▶ [DESCRIPTION OF THE TASK]: Could you output each line of the data that follows exactly?

▶ [TASK DATA]:
{"formula": "Hf2ZrO6", "sg": "P-3m1", "case": "at 5 GPa", "xc": "PET-OMAD-S (machine-learned potential)", "atomic volume [Å³ per atom]": 10.5}
{"formula": "nickel", "sg": "#139", "xc": "PET-OMat-S (machine-learned potential)", "atomic volume [Å³ per atom]": 10.8, "measured": "Ni (Fm-3m): volume 10.94 Å³/atom (293 K, diffraction)"}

Computed values

Crystal & System & Method & Remark & Initial-state O 1s binding-energy shift (relative to its element's mean in the defect-free film) [eV] & Initial-state O 1s binding-energy shift (relative to the same atom without the defect) [eV] \\
\hline
amorphous-phase InGaZnO4 & O atom (neighbours Ga at 1.91 Å (which has 4 O), Zn at 2.09 Å (5 O), Zn at 2.12 Å (4 O), In at 2.17 Å (5 O); 2.63 Å from the defect) at an O vacancy holding one H (charge +1; as H on metal; the missing O was bonded to 2 In and 2 Zn; nearest metals In at 2.0 Å, Zn at 2.2 Å, Zn at 2.2 Å, In at 2.6 Å and Zn at 3.2 Å) & r2SCAN & not checked against measurements; a learned potential made the glass; without the cell's charged background, about 0.2 eV higher per unit of positive charge; with the core hole its sign may differ & 0.66 & 0.39 \\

Simulation summary

formula & space group & system & functional & μ(Fe) at the nearest site to the fault plane [μB] & m_Fe away from the fault (bulk-like site) [μB] \\
\hline
Ta & Im-3m & Fe on Ta's site at the coherent twin boundary on (112), after sliding sideways from the ideal structure & DFT (r2SCAN) & 2.29 & 1.74 \\
InAs & F-43m & Fe on In's site at the antiphase boundary on (110), after sliding sideways from the ideal structure, charge 0 & DFT (r2SCAN) & 3.63 & 3.66 \\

Calculated properties

1. N2 Sc1 Y1 in Pmmn, under biaxial strain of -0.75% in the (001) plane: DFT (PBEsol) total energy per atom referenced to zero strain 2.027 meV/atom, mean in-plane normal stress in the tension-positive convention -3.151 GPa
2. B2 P1 Sb1 in R3m, +2% [11-20] uniaxial strain, lateral dimensions fixed: DFT (r2SCAN) total energy per atom referenced to zero strain 5.056 meV/atom, uniaxial tensile stress (negative in compression) 5.333 GPa
3. La2 O2 Se1 in I4/mmm, under biaxial strain of -0.5% in the (001) plane: MS1 total energy per atom referenced to zero strain 0.687 meV/atom, mean in-plane normal stress in the tension-positive convention -0.919 GPa
4. Bi1 Ir1 P1 in P2₁/c: DFT (r2SCAN) max. Γ phonon freq. (computed cell) 454.0 cm^-1
5. C3 Si1 Ti1 V1 in P3m1, shear strain of +3.6% between the [11-20] and [1-100] directions: DFT (PBEsol) DOS within ~0.2 eV of EF 0.429 states/eV per atom, total energy per atom referenced to zero strain 4.627 meV/atom, τ_shear 3.645 GPa
6. Mn3FeAg2Al6 in I4mm: PET-OMat-S (machine-learned potential) VRH shear modulus G 56.39 GPa, E_VRH 145.7 GPa, max. Γ phonon freq. (computed cell) 356.4 cm^-1, E_mix (ref. Fe₂AgAl₃ and Mn₂AgAl₃, both P4/mmm) 11.85 meV/atom, Poisson's ratio from the Hill-averaged bulk and shear moduli 0.292, polycrystalline longitudinal sound velocity 5.714 km s⁻¹
7. Cd2SeTe in I-42d: bond-order (force field) V/N 31 Å^3/atom
8. Au1 Li1 Pt1 Ti1 in I-4m2: DFT (PBEsol) lowest optical-branch frequency at the BZ center (negative for an imaginary mode) 82.19 cm^-1
9. H5NBr2 in Imm2: HSE06+D3 calculated VBM–CBM gap 5.7 eV
10. Cd2 Hg1 S2 Se1 in P1: rVV10 polycrystalline longitudinal sound velocity 3.058 km s⁻¹, aggregate shear-wave velocity VS 1.635 km s⁻¹, Debye temperature ΘD from the average sound velocity 187.7 K
11. As3 B2 In2 P1 in Cm: hybrid DFT (HSE06) calculated VBM–CBM gap 0.5 eV
12. Ca1 F6 In1 V1 in P312, under uniaxial strain of -2.25% in the [0001] direction: HSEsol maximum local spin moment 1.645 Bohr magnetons, total energy per atom referenced to zero strain 0.581 meV/atom, uniaxial tensile stress (negative in compression) -0.459 GPa
13. Ba1 Sn1 Sr1 in F-43m: DFT (PBEsol) V/N 45 Å^3/atom
14. Nb1 Ta2 W3 in Cmm2: DFT (PBEsol) polycrystalline longitudinal sound velocity 4.733 km s⁻¹, aggregate shear-wave velocity VS 2.362 km s⁻¹, Debye temperature ΘD from the average sound velocity 309.7 K
15. Au4 La2 Nb3 Ta1 in C222, fixed La₂TaNb₃Ir₄ cell: DFT (PBEsol) lowest optical-branch frequency at the BZ center (negative for an imaginary mode) -77.85 cm^-1
16. hexagonal BN, under uniaxial strain of -1.5% in the [1-100] direction: DFT (LDA) total energy per atom referenced to zero strain 5.331 meV/atom, uniaxial tensile stress (negative in compression) -13.10 GPa
17. At3 La1 in Cmcm: rVV10 (remark: without LO-TO splitting) ω_max(Γ) 125 cm^-1
18. Bi1 In2 La1 Te4 in P2/m, under biaxial strain of +2.4% in the (001) plane: DFT (r2SCAN) longest Te–X distance (X = first-shell neighbor) 3.423 angstrom, strain perpendicular to the (001) plane -2.772 %
19. Lu1 Sc1 Se2 in P4/mmm: hybrid DFT (HSE06) ΔEf -1.7 eV/atom
20. Ti4NbWAl6 in C2/m: PET-OMat-S (machine-learned potential) (remark: without LO-TO splitting) ω_max(Γ) 329 cm^-1
21. Co3 Mo1 Si4 in R3: GFN1-xTB (tight binding) lowest optical-branch frequency at the BZ center (negative for an imaginary mode) 82.00 cm^-1
22. In2GaPAs2 in I-4m2: hybrid DFT (HSE06) effective mass of electrons 0.05 m₀
23. C4 Nb2 Ta1 W1 in P3m1: hybrid DFT (HSE06) DOS within ~0.2 eV of EF 0.492 states/eV per atom
24. Ir3 Mg1 V2 in P4/mmm: DFT (PBEsol) V/N 14 Å^3/atom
{"formula": "InAl2N3", "sg": "Cmc21", "xc": "r2SCAN", "r2SCAN electronic dielectric constant": 5.05}
{"formula": "MgBeSi2C3", "sg": "No. 194", "xc": "r2SCAN", "r2SCAN electronic dielectric constant": 7.20}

▶ [RESULT]:
{"formula": "Hf2ZrO6", "sg": "P-3m1", "case": "at 5 GPa", "xc": "PET-OMAD-S (machine-learned potential)", "atomic volume [Å³ per atom]": 10.5}
{"formula": "nickel", "sg": "#139", "xc": "PET-OMat-S (machine-learned potential)", "atomic volume [Å³ per atom]": 10.8, "measured": "Ni (Fm-3m): volume 10.94 Å³/atom (293 K, diffraction)"}

Computed values

Crystal & System & Method & Remark & Initial-state O 1s binding-energy shift (relative to its element's mean in the defect-free film) [eV] & Initial-state O 1s binding-energy shift (relative to the same atom without the defect) [eV] \\
\hline
amorphous-phase InGaZnO4 & O atom (neighbours Ga at 1.91 Å (which has 4 O), Zn at 2.09 Å (5 O), Zn at 2.12 Å (4 O), In at 2.17 Å (5 O); 2.63 Å from the defect) at an O vacancy holding one H (charge +1; as H on metal; the missing O was bonded to 2 In and 2 Zn; nearest metals In at 2.0 Å, Zn at 2.2 Å, Zn at 2.2 Å, In at 2.6 Å and Zn at 3.2 Å) & r2SCAN & not checked against measurements; a learned potential made the glass; without the cell's charged background, about 0.2 eV higher per unit of positive charge; with the core hole its sign may differ & 0.66 & 0.39 \\

Simulation summary

formula & space group & system & functional & μ(Fe) at the nearest site to the fault plane [μB] & m_Fe away from the fault (bulk-like site) [μB] \\
\hline
Ta & Im-3m & Fe on Ta's site at the coherent twin boundary on (112), after sliding sideways from the ideal structure & DFT (r2SCAN) & 2.29 & 1.74 \\
InAs & F-43m & Fe on In's site at the antiphase boundary on (110), after sliding sideways from the ideal structure, charge 0 & DFT (r2SCAN) & 3.63 & 3.66 \\

Calculated properties

1. N2 Sc1 Y1 in Pmmn, under biaxial strain of -0.75% in the (001) plane: DFT (PBEsol) total energy per atom referenced to zero strain 2.027 meV/atom, mean in-plane normal stress in the tension-positive convention -3.151 GPa
2. B2 P1 Sb1 in R3m, +2% [11-20] uniaxial strain, lateral dimensions fixed: DFT (r2SCAN) total energy per atom referenced to zero strain 5.056 meV/atom, uniaxial tensile stress (negative in compression) 5.333 GPa
3. La2 O2 Se1 in I4/mmm, under biaxial strain of -0.5% in the (001) plane: MS1 total energy per atom referenced to zero strain 0.687 meV/atom, mean in-plane normal stress in the tension-positive convention -0.919 GPa
4. Bi1 Ir1 P1 in P2₁/c: DFT (r2SCAN) max. Γ phonon freq. (computed cell) 454.0 cm^-1
5. C3 Si1 Ti1 V1 in P3m1, shear strain of +3.6% between the [11-20] and [1-100] directions: DFT (PBEsol) DOS within ~0.2 eV of EF 0.429 states/eV per atom, total energy per atom referenced to zero strain 4.627 meV/atom, τ_shear 3.645 GPa
6. Mn3FeAg2Al6 in I4mm: PET-OMat-S (machine-learned potential) VRH shear modulus G 56.39 GPa, E_VRH 145.7 GPa, max. Γ phonon freq. (computed cell) 356.4 cm^-1, E_mix (ref. Fe₂AgAl₃ and Mn₂AgAl₃, both P4/mmm) 11.85 meV/atom, Poisson's ratio from the Hill-averaged bulk and shear moduli 0.292, polycrystalline longitudinal sound velocity 5.714 km s⁻¹
7. Cd2SeTe in I-42d: bond-order (force field) V/N 31 Å^3/atom
8. Au1 Li1 Pt1 Ti1 in I-4m2: DFT (PBEsol) lowest optical-branch frequency at the BZ center (negative for an imaginary mode) 82.19 cm^-1
9. H5NBr2 in Imm2: HSE06+D3 calculated VBM–CBM gap 5.7 eV
10. Cd2 Hg1 S2 Se1 in P1: rVV10 polycrystalline longitudinal sound velocity 3.058 km s⁻¹, aggregate shear-wave velocity VS 1.635 km s⁻¹, Debye temperature ΘD from the average sound velocity 187.7 K
11. As3 B2 In2 P1 in Cm: hybrid DFT (HSE06) calculated VBM–CBM gap 0.5 eV
12. Ca1 F6 In1 V1 in P312, under uniaxial strain of -2.25% in the [0001] direction: HSEsol maximum local spin moment 1.645 Bohr magnetons, total energy per atom referenced to zero strain 0.581 meV/atom, uniaxial tensile stress (negative in compression) -0.459 GPa
13. Ba1 Sn1 Sr1 in F-43m: DFT (PBEsol) V/N 45 Å^3/atom
14. Nb1 Ta2 W3 in Cmm2: DFT (PBEsol) polycrystalline longitudinal sound velocity 4.733 km s⁻¹, aggregate shear-wave velocity VS 2.362 km s⁻¹, Debye temperature ΘD from the average sound velocity 309.7 K
15. Au4 La2 Nb3 Ta1 in C222, fixed La₂TaNb₃Ir₄ cell: DFT (PBEsol) lowest optical-branch frequency at the BZ center (negative for an imaginary mode) -77.85 cm^-1
16. hexagonal BN, under uniaxial strain of -1.5% in the [1-100] direction: DFT (LDA) total energy per atom referenced to zero strain 5.331 meV/atom, uniaxial tensile stress (negative in compression) -13.10 GPa
17. At3 La1 in Cmcm: rVV10 (remark: without LO-TO splitting) ω_max(Γ) 125 cm^-1
18. Bi1 In2 La1 Te4 in P2/m, under biaxial strain of +2.4% in the (001) plane: DFT (r2SCAN) longest Te–X distance (X = first-shell neighbor) 3.423 angstrom, strain perpendicular to the (001) plane -2.772 %
19. Lu1 Sc1 Se2 in P4/mmm: hybrid DFT (HSE06) ΔEf -1.7 eV/atom
20. Ti4NbWAl6 in C2/m: PET-OMat-S (machine-learned potential) (remark: without LO-TO splitting) ω_max(Γ) 329 cm^-1
21. Co3 Mo1 Si4 in R3: GFN1-xTB (tight binding) lowest optical-branch frequency at the BZ center (negative for an imaginary mode) 82.00 cm^-1
22. In2GaPAs2 in I-4m2: hybrid DFT (HSE06) effective mass of electrons 0.05 m₀
23. C4 Nb2 Ta1 W1 in P3m1: hybrid DFT (HSE06) DOS within ~0.2 eV of EF 0.492 states/eV per atom
24. Ir3 Mg1 V2 in P4/mmm: DFT (PBEsol) V/N 14 Å^3/atom
{"formula": "InAl2N3", "sg": "Cmc21", "xc": "r2SCAN", "r2SCAN electronic dielectric constant": 5.05}
{"formula": "MgBeSi2C3", "sg": "No. 194", "xc": "r2SCAN", "r2SCAN electronic dielectric constant": 7.20}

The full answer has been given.